Political Science, International Politics

Date of Defense

4-11-2018

Graduate Advisor

Kenneth Thomas

Committee

David Kimball

David Robertson

Abstract

The European Union has been one of the greatest accomplishments of modern history. Through economic and political integration has ended centuries of warfare on the continent while producing the worlds largest trading bloc. Despite the initial success of the monetary union and its single currency, the Union has been bogged down economic troubles in the form of a debt crisis among several of the member states. The recovery period of the crisis has produced growth that is slow and uneven. Countries such as Germany has assumed the role of the economic powerhouse of Europe and therefore a political leader in the Union, all while Greece faced dangerously high debt and unemployment.
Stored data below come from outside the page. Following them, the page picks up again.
Relaxed structures: AgIn2 with Pt on 4 of 8 Ag sites and Al on 5 of 16 In sites

The cell and atoms relaxed within their starting symmetry. The learned potential PET-MAD chose the sites of any additives.

The crystal (Ag4Al5In11Pt4), relaxed in r2SCAN:
24
Lattice="8.5627 -0.142 -0.0849 -3.5565 7.8014 0.0782 -3.4414 -3.2208 7.2798" pbc="T T T"
In 6.043 2.544 0.017
In -0.883 5.17 0.08
Al 4.507 5.312 0.424
Ag 7.557 0.186 0.858
Ag 1.889 4.672 1.011
Al 4.868 -0.462 1.298
In 1.723 -0.167 1.696
In 3.322 2.335 1.726
In -0.014 2.711 2.594
Pt 5.838 1.42 2.67
Pt 0.055 5.653 2.824
In -2.671 4.519 2.891
In -1.016 -0.63 3.694
Al 2.237 4.779 3.86
Al 4.492 -0.188 4.089
Ag 4.065 2.655 4.445
Ag 1.822 -0.849 4.477
Al 1.402 1.823 4.917
In -1.789 2.057 5.383
In -0.289 4.584 5.457
In 0.024 -2.723 6.188
Pt 2.32 3.78 6.253
Pt 0.055 0.199 6.355
In -2.655 -0.98 6.542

In this paper I aimed to examine why the European Union has been subject to asymmetric shocks in its monetary union and why growth has been difficult to achieve. I argue that this is due to design flaws of the EU and EMU to form the institutional and political capacity to ensure proper convergence of the member states. By basing the assessment on the theory of Optimum Currency Areas by Robert Mundell as well as monetary and fiscal theory, I have found the design of the monetary union and single currency to be rushed and formed more by political ideology rather than economic theory. Consequently, attempts at the recovery of the Greek recovery have also been subject to the same policies based on ideology as the creation of the euro.